The £500 million Bishops Place mixed development scheme totals 1.25 hectares and includes 87,000 sq ft of office accommodation, an 80-room hotel and 189 private residential units. The amenties for children will be woefuly inadequate and there will be separate blocks for just 39 intermediate ("affordable") flats and only 11 (5%) flats for social renting.

The Council report recommends that, in addition to the agreed purchase price, Hammerson be required to pay £14 million, as a condition of planning permission, to subsidise some “off-site” affordable housing. Not for the benefit of Shoreditch resdidents, but in Dalston. Last year, after
demolishing Dalston Theatre and locally listed Georgian houses, Hackney gave away its development site there for a peppercorn to help finance a £39 million concrete slab for a bus turnaround above the new Transport for London Dalston Junction station. The Dalston developer, Barratt, has been facing extreme financial difficulties recently. The lack of any affordable housing on TfL's Dalston site, despite the authorities 50% affordable housing targets, has been a huge embarrassment to the GLA, TfL and Hackney. By robbing Peter to pay Paul the authorities hope to mitigate the controversy over the Dalston development.
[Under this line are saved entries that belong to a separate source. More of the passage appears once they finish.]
First-principles data

At the r2SCAN meta-GGA level, AuCu3-type YbIn3 shows a closest Yb–In contact distance of 3.26 Å.

According to r2SCAN+rVV10, Mg2GeSe4 in I-42m has a closest Ge–Se contact distance of 2.37 Å and a closest Mg–Se contact distance of 2.61 Å.

According to r2SCAN+U, Sr3NiRhO6 in R-3c, rhombohedral has a closest Rh–O contact distance of 2.00 Å, a closest Ni–O contact distance of 2.17 Å and a closest Sr–O contact distance of 2.48 Å.

At the r2SCAN meta-GGA level, niobium phosphide (NbP) in P-6m2, hexagonal shows a closest Nb–P contact distance of 2.54 Å.

At the r2SCAN meta-GGA level, LuCoC in P4_2/mmc, tetragonal shows a closest Co–C contact distance of 1.80 Å and a closest Lu–C contact distance of 2.44 Å.

According to r2SCAN+rVV10, Hg(AsF6)Br in P1, triclinic has a closest As–F contact distance of 1.71 Å, a closest Hg–F contact distance of 2.47 Å and a closest Hg–Br contact distance of 2.54 Å.

According to r2SCAN meta-GGA, Chevrel phase HoMo6Se8 has a closest Mo–Se contact distance of 2.52 Å and a closest Ho–Se contact distance of 2.79 Å.

According to r2SCAN+rVV10, Ca3AsCl3 in Pm-3m, cubic has a closest Ca–As contact distance of 2.86 Å and a closest Ca–Cl contact distance of 2.86 Å.

According to r2SCAN meta-GGA, AgNi(SO4)2 in P-1 has a closest S–O contact distance of 1.45 Å, a closest Ni–O contact distance of 1.99 Å and a closest Ag–O contact distance of 2.17 Å.

At the r2SCAN+rVV10 level, ScPSe2S2 in P-1 shows a closest P–S contact distance of 2.06 Å, a closest P–Se contact distance of 2.16 Å and a closest Sc–S contact distance of 2.65 Å.

According to r2SCAN+rVV10, LiTlO in Pmmn, orthorhombic has a closest Li–O contact distance of 1.91 Å and a closest Tl–O contact distance of 2.37 Å.

At the r2SCAN+U level, VSiO3 in C2/c, monoclinic shows a closest Si–O contact distance of 1.58 Å and a closest V–O contact distance of 2.09 Å.

According to r2SCAN+U+rVV10, CoMoTeO6 in P2_12_12, orthorhombic has a closest Mo–O contact distance of 1.71 Å, a closest Te–O contact distance of 1.91 Å and a closest Co–O contact distance of 2.07 Å.

At the r2SCAN meta-GGA level, ZrNiGa in P-62m, hexagonal shows a closest Ni–Ga contact distance of 2.47 Å and a closest Zr–Ni contact distance of 2.70 Å.

At the r2SCAN+rVV10 level, chalcopyrite In0.5Ga0.5As shows a closest Ga–As contact distance of 2.45 Å and a closest In–As contact distance of 2.63 Å.

At the r2SCAN meta-GGA level, Ag2In2GeS6 in Cc shows a closest Ge–S contact distance of 2.20 Å, a closest In–S contact distance of 2.48 Å and a closest Ag–S contact distance of 2.56 Å.

At the r2SCAN meta-GGA level, high-pressure clinoenstatite (magnesium metasilicate) in C2/c, monoclinic shows a closest Si–O contact distance of 1.59 Å and a closest Mg–O contact distance of 2.00 Å.

At the r2SCAN+rVV10 level, Cu2SiTe3 in Cc, monoclinic shows a closest Si–Te contact distance of 2.51 Å and a closest Cu–Te contact distance of 2.53 Å.

At the r2SCAN meta-GGA level, Zn3InGaO6 in R3m shows a closest Ga–O contact distance of 1.90 Å, a closest Zn–O contact distance of 1.95 Å and a closest In–O contact distance of 2.18 Å.

According to r2SCAN+U+rVV10, TlMo2O2Cl7 in Pmmn, orthorhombic has a closest Mo–O contact distance of 1.65 Å, a closest Mo–Cl contact distance of 2.32 Å and a closest Tl–Cl contact distance of 3.29 Å.

According to r2SCAN meta-GGA, Sr4IrO6 in R-3c, rhombohedral has a closest Ir–O contact distance of 2.06 Å and a closest Sr–O contact distance of 2.46 Å.

According to r2SCAN+rVV10, RuBr2F in Immm, orthorhombic has a closest Ru–F contact distance of 1.99 Å and a closest Ru–Br contact distance of 2.49 Å.

At the r2SCAN meta-GGA level, neptunium monophosphide (NpP) in Fm-3m, cubic shows a closest Np–P contact distance of 2.88 Å.

According to r2SCAN+rVV10, Ag2Ti2P2S11 in Pnma, orthorhombic has a closest P–S contact distance of 2.00 Å, a minimum S–S interatomic distance of 2.03 Å, a closest Ti–S contact distance of 2.31 Å and a closest Ag–S contact distance of 2.56 Å.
Task: estimate the r2SCAN+rVV10 with HSE06 band edges result for BeO(10−10) covered by Pb(001).
Answer: Ec − EF at the interface 4.95 eV

Task: estimate the r2SCAN+rVV10 with HSE06 band edges result for a ZnGa2Se4(100) (I-4)/Ge(100) (Fd-3m) junction.
Answer: valence band discontinuity ΔEv (positive if higher in ZnGa2Se4) -1.19 eV and conduction band discontinuity ΔEc (positive if higher in ZnGa2Se4) 0.564 eV

Task: estimate the r2SCAN+rVV10 result for the Nb3Au(111) (Pm-3n)/Cu(111) (Fm-3m) interface, fit 2.
Answer: W_sep 3.44 J/m^2, minimum interfacial distance 2.46 Å and contact potential difference Φ(Nb3Au) − Φ(Cu) -0.927 eV

Task: estimate the r2SCAN+rVV10 with HSE06 band edges result for Fm-3m Au(100) on P4/nmm Bi2OS2(001) (remark: this method failed a lab check: a barrier's change between two metals on one substrate).
Answer: EF − Ev at the interface 1.29 eV

Task: estimate the r2SCAN+rVV10 result for the CuAl2(101) (I4/mcm)/TbMg(100) (Pm-3m) interface.
Answer: W_sep 2.69 J/m^2, minimum interfacial distance 2.76 Å and contact potential difference Φ(CuAl2) − Φ(TbMg) 1.78 eV

Q: What does r2SCAN give for the amorphous ZrO2–Be3Hf interface (remark: a learned potential made the glass)?
A: The work function of the separated electrode is 3.83 eV and the work of separation W_sep without relaxation is 3.94 J/m^2.

Task: estimate the r2SCAN+rVV10 result for Mo(110) on NaCl(001) (rock salt structure) (remark: this method failed a lab check: a work of adhesion's change between two substrates).
Answer: W_sep 0.450 J/m^2, work of adhesion (limited to the metal's work of cohesion) 0.453 J/m^2 and equilibrium contact angle 150 °

Task: estimate the r2SCAN+rVV10 result for the LaP(100) (Fm-3m)/InAs(100) (F-43m) interface.
Answer: minimum interfacial distance 2.28 Å and interface dipole barrier -2.13 eV

Task: estimate the r2SCAN result for Y3SbO7 in Cmcm.
Answer: V/N 13 A^3/atom

Q: What does r2SCAN+rVV10 with HSE06 band edges give for a TiH2(101) (I4/mmm)/Bi2OS2(001) (P4/nmm) Schottky contact (remark: this method failed a lab check: a barrier's change between two metals on one substrate)?
A: The EF − Ev at the interface is 1.14 eV.

Task: estimate the r2SCAN+rVV10 with HSE06 band edges result for a CaS(100) (Fm-3m)/SrHfO3(010) (Pnma) junction.
Answer: valence band discontinuity ΔEv (positive if higher in CaS) 1.87 eV and conduction band discontinuity ΔEc (positive if higher in CaS) -0.480 eV

Task: estimate the r2SCAN+rVV10 with HSE06 band edges result for baddeleyite-type HfO2(−111) covered by Cu(111).
Answer: Ec − EF at the interface 2.09 eV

DFT results

1. CaNi2Ge2 (I4/mmm): r2SCAN rigidity modulus 45 GPa, modulus of elasticity 117 GPa
2. CaSi5P5F2 (R3m): r2SCAN+rVV10 rigidity modulus 31 GPa, modulus of elasticity 74 GPa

compound & space group & case & functional & remark & CBM effective mass [m₀] \\
\hline
BN & P$\bar{6}$m2, hexagonal & two-dimensional structure, 3-layer-thick film & non-SCC DFTB+LJ (tight binding) & - & 0.53 \\
ordered InTe$_{0.5}$Se$_{0.5}$ & P6$_3$mc, hexagonal & two-dimensional structure, 2-layer-thick film & r²SCAN+D3(BJ) & - & 0.17 \\
ZrSn2GeO8 & I-4 & - & PBEsol & - & 0.28 \\
ZnGe$_2$O$_5$ & Cmcm, orthorhombic & - & r2SCAN & - & 0.27 \\
Au6SbAsS6 & R3 & - & PBEsol & - & 0.29 \\
Zn6P3IBr2 & P31m & - & LDA & doubtful: the gap is so narrow that the bands may be inverted & 0.17 \\
Cu4InGaAl2O8 & P2/m & - & PBE & - & 0.53 \\
ZnCd$_3$TeSe$_3$ & Amm2, orthorhombic & - & r2SCAN & - & 0.10 \\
Computed values

According to r2SCAN meta-GGA, CoErSi(201) (Pnma, #62) has a surface formation energy of 1.66 J/m².

At the r2SCAN meta-GGA level, ZrHfSrBaO6(210) (F-43m, #216) shows a surface formation energy of 1.47 J/m².

At the r2SCAN meta-GGA level, BaLiN(301) (Pnma, #62) (remark: may be polar) shows a surface formation energy of 0.53 J/m².

According to r2SCAN meta-GGA, HgLu3N(211) (Pm-3m, #221) has a surface formation energy of 1.71 J/m².

According to r2SCAN meta-GGA, V5Ge(131) (Cmmm, #65) has a surface formation energy of 2.44 J/m².

According to r2SCAN meta-GGA, Al8Ge(100) (I4/mmm, #139) has a surface formation energy of 0.91 J/m².

At the r2SCAN+rVV10 level, InSc3S(201) (Pnma, #62) shows a surface formation energy of 1.19 J/m².

At the r2SCAN+rVV10 level, Pb5Te7(101) (C2/m, #12) (remark: perhaps lowered by a distortion) shows a surface formation energy of 0.20 J/m².

At the r2SCAN meta-GGA level, the (010) surface of SiPN3 (Cc) shows a surface formation energy of 1.68 J/m².

According to r2SCAN meta-GGA, In2CuS3I(10-1) (Cm, #8) (remark: may be polar) has a surface formation energy of 0.34 J/m².

At the r2SCAN meta-GGA level, NbInO3(110) (Fd-3m, #227) (remark: perhaps lowered by a distortion) shows a surface formation energy of 0.70 J/m².

According to r2SCAN meta-GGA, the (31-1) surface of Zr2V2C3 (C2/m) has a surface formation energy of 2.03 J/m².

According to r2SCAN meta-GGA, L12 Pt3Cr(111) (Pm-3m, #221) has a surface formation energy of 1.85 J/m².

At the r2SCAN+rVV10 level, Al4Sr(112) (I4/mmm, #139) shows a surface formation energy of 0.91 J/m².

At the r2SCAN+rVV10 level, the (100) surface of FeNbTe2 (P21/c) shows a surface formation energy of 0.19 J/m².

At the r2SCAN+rVV10 level, the (01-15) surface of Dy3Se2 (R-3m) shows a surface formation energy of 0.81 J/m².

According to r2SCAN meta-GGA, TlDy(221) (Pm-3m, #221) has a surface formation energy of 0.93 J/m².

According to r2SCAN meta-GGA, the (001) surface of AuSi15C16 (Cm) has a surface formation energy of 2.23 J/m².

At the r2SCAN+rVV10 level, Cs3GeTe3(101) (C2/c, #15) (remark: perhaps lowered by a distortion) shows a surface formation energy of 0.35 J/m².

At the DFT (PBEsol) level, Zn2Ag9Sr(211) (I4_1/amd, #141) shows a surface formation energy of 1.00 J/m².

At the r2SCAN meta-GGA level, CoCaO2(111) (Cmcm, #63) shows a surface formation energy of 0.88 J/m².

According to r2SCAN meta-GGA, InHg2CuS4(100) (Pmn2_1, #31) has a surface formation energy of 0.34 J/m².

At the r2SCAN meta-GGA level, Ti2ZrN(10-12) (P6_3/mmc, #194) shows a surface formation energy of 1.93 J/m².

According to r2SCAN meta-GGA, the (10-10) surface of Nb2Be17 (R-3m) has a surface formation energy of 2.75 J/m².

Representatives of many local community organisations, English Heritage, the Hackney Society and the Victorian Society all recommended that 'The Light' building at 233 Shoreditch High Street be included in the South Shoreditch Conservation Area. A petition of 6,757 signatures supports retention of the Light Building. But Hackney’s recommendations to its planning Committee includes the advice that The Light isn’t in the Conservation Area and so no special regard need be had to the effect which its demolition would have on the unique character and distinctiveness of the area.

The grant of planning permission could trigger a watershed test for London Mayor Boris Johnson. If Hackney Councillors give the go-ahead then Boris will then have only 14 days to give the thumbs down otherwise the tower can be built. Boris has recently indicated that he will not generally interfere with local planning decisions, but local residents and businesses will be calling on the Mayor to back their campaign and hold the local authority to account.

OPEN’s Rebecca Collings says the London Mayor would have a duty to intervene "If Hackney approve the scheme Boris will have a golden opportunity to show that he is running London for Londoners – not just for developers with money and influence. He must not allow this development to go ahead unchallenged. We will call upon Mayor Johnson to subject this development to rigorous and unbiased scrutiny. We also call on him to allow a genuine debate about the City Fringe area as a whole."